## WORK ORDER
Each line below from the one containing "With GGA-PBEsol, we" through the one containing "With PET-OMAD-S+D3(BJ) (machine-learned" should be output exactly as it stands, and no other line should appear.

## INPUT

Calculations on cubic cesium tin(IV) bromide with LDA yield a formation energy of -1.58 eV per atom.

With rev-vdW-DF2, we obtain for Ge2As2Te5 [P-3m1] (+1.2% biaxial strain in the (0001) plane) a strain energy Es of 2.073 meV atom⁻¹ and a ⟨σ∥⟩ (tension positive) of 0.955 GPa.

In the lab, MoSi2 (I4/mmm) shows a Poisson's ratio of 0.17 (298 K, approximate value) and a Debye temperature of 759 K (single crystal, from elastic constants, from pulse-echo elastic constants at room temperature). Calculations on beta-molybdenum disilicide [P6_222] with WC yield an elastic stiffness coefficient c44 of 144.0 GPa, a ν_VRH of 0.205, a vL (polycrystal) of 8.182 km s⁻¹, a vt (polycrystal) of 4.984 km s⁻¹ and a θD from the mean sound velocity of 690.1 K.

With MACE-MPA-0 (machine-learned potential), we obtain for SnSi5C6 [R3] (+1.6% biaxial strain in the (0001) plane) an average volume per atom of 11.7 Å³ per atom.

With MACE-MPA-0 (machine-learned potential), we obtain for BaLi2S2 [P-3m1] a formation energy of -1.59 eV per atom.

With r²SCAN, we obtain for ordered Mg0.5Zn0.5O [P3m1] a formation energy of -2.25 eV per atom.

With PBE+D3(BJ), we obtain for MgH4ZnO4 [P2/m] (-2.4% biaxial strain in the (100) plane) (remark: doubtful) a minimum first-shell coordination distance d_min of H of 0.972 Å.

With PET-MAD-S 1.6 (machine-learned potential), we obtain for ZrHfSiGe [Pm] (remark: without LO-TO splitting) a highest-frequency Γ mode without LO–TO splitting of 338 1/cm.

Calculations on Ba2TiSnO6 [Pmm2] (at 3 GPa) with GGA-PBE yield an a-axis length of 4.085 Å, a b of 8.121 Å, a unit-cell parameter c of 4.148 Å, a volumetric mass density of 6.482 g/cm^3, a mean NN distance of 2.145 Å and a minimum first-shell coordination distance d_min of Sn of 2.043 Å.

Calculations on BaCdBiF [P4/nmm] (+2% uniaxial strain along [001]) with r²SCAN yield a lowest zone-centre optic mode frequency (negative when imaginary) of 36.62 1/cm.

With PBE+D3(BJ), we obtain for Sc2Te2ClI [P3m1] a volumetric mass density of 4.752 g/cm^3, a mean NN distance of 2.802 Å, an a-axis length of 3.979 Å, a unit-cell parameter c of 12.93 Å and an average Sc-site bond length (6 nearest neighbors) of 2.829 Å.

With LDA, we obtain for ScIn3O6 [R32] (R32 order with 38% unlike pairs) (remark: doubtful: it includes the strain energy of another functional's geometry) a total-energy difference E − E(ordered R3) of -0.686 meV atom⁻¹.

Calculations on BeTiCTe [R3m] with rev-vdW-DF2 yield a calculated electronic band gap of 0.00 eV.

In the lab, CrB2 (P6/mmm) shows a = 2.969, c = 3.066 Å (θ, AlB2 type) and a density of 5.2 g/cm³. With GGA-PBE, we obtain for AlB2-type chromium diboride an a-axis length of 2.960 Å, a unit-cell parameter c of 3.031 Å, a volumetric mass density of 5.314 g/cm^3, a mean NN distance of 1.901 Å, a minimum first-shell coordination distance d_min of Cr of 2.284 Å and a longest Cr–neighbour distance in the first coordination sphere of 2.284 Å.

When unstrained CdGa2Te4 (I-4) is measured, the volume is 31.32 Å³/atom (diffraction). Calculations on defect chalcopyrite cadmium gallium telluride (+1.2% biaxial strain in the (001) plane) with CHGNet 0.3.0 (machine-learned potential) yield an average volume per atom of 34.3 Å³ per atom.

In experiments on ZrO2 (P21/c), a = 5.147, b = 5.204, c = 5.313 Å (X-ray powder diffraction, on the paper's own axes). In experiments on unstrained ZrO2 (baddeleyite, P21/c), the density is 5.82 g/cm³ (measured specific gravity, natural mineral). Calculations on monoclinic ZrO2 [P21/c] (-1.6% biaxial strain in the (010) plane) with GGA-PBEsol yield an a-axis length of 5.046 Å, a b of 5.275 Å, a unit-cell parameter c of 5.211 Å, a volumetric mass density of 5.985 g/cm^3, a mean NN distance of 2.072 Å and a minimum first-shell coordination distance d_min of Zr of 2.041 Å.

With GGA-PBE, we obtain for Al2CS [R3m] (+1% uniaxial strain along [1-100], other dimensions held) a mean NN distance of 2.050 Å, a minimum first-shell coordination distance d_min of S of 2.328 Å and a longest S–neighbour distance in the first coordination sphere of 2.618 Å.

In the lab, Ba0.5Sr0.5TiO3 (alloy, Pm-3m) shows an optical gap of 3.2 eV (film, spin-coated at 8000 rpm on Si, annealed at 850 C, Tauc plot from reflectance). With GW (G₀W₀@PBE), we obtain for BST50 [Amm2] a calculated electronic band gap of 3.33 eV.

With GGA-PBEsol, we obtain for Ga2ScAlO6 [P1] (+1.5% biaxial strain in the (100) plane) a calculated electronic band gap of 2.93 eV.

Calculations on ordered Sc0.5Al0.5N [R-3m] (+3% uniaxial strain along [11-20]) with r²SCAN yield a hole effective mass (harmonic mean over directions) of 0.480 mₑ, a strain energy Es of 10.56 meV atom⁻¹ and a tension-positive uniaxial stress of 11.04 GPa.

With PET-OMAD-S+D3(BJ) (machine-learned potential), we obtain for MgZn3O4 [P3m1] (-1.6% uniaxial strain along [1-100]) a strain energy Es of 1.048 meV atom⁻¹ and a tension-positive uniaxial stress of -1.755 GPa.

In the lab, SrSnO3 (orthorhombic, Pnma) shows an optical gap of 3.88 eV (powder, UV-Vis reflectance). Calculations on tetragonal strontium stannate [I4/mcm] with GGA-PBEsol yield a calculated electronic band gap of 1.82 eV.

With GGA-PBE, we obtain for MgCd3Te4 [P3m1] (+3% uniaxial strain along [11-20]) a strain energy Es of 3.362 meV atom⁻¹ and a tension-positive uniaxial stress of 1.040 GPa.

Calculations on ordered CrSe0.5Te0.5 [P4mm] with MS2 yield a net spin moment of 0.13 μ_B/atom.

## ANSWER BOX
With GGA-PBEsol, we obtain for Ga2ScAlO6 [P1] (+1.5% biaxial strain in the (100) plane) a calculated electronic band gap of 2.93 eV.

Calculations on ordered Sc0.5Al0.5N [R-3m] (+3% uniaxial strain along [11-20]) with r²SCAN yield a hole effective mass (harmonic mean over directions) of 0.480 mₑ, a strain energy Es of 10.56 meV atom⁻¹ and a tension-positive uniaxial stress of 11.04 GPa.

With PET-OMAD-S+D3(BJ) (machine-learned potential), we obtain for MgZn3O4 [P3m1] (-1.6% uniaxial strain along [1-100]) a strain energy Es of 1.048 meV atom⁻¹ and a tension-positive uniaxial stress of -1.755 GPa.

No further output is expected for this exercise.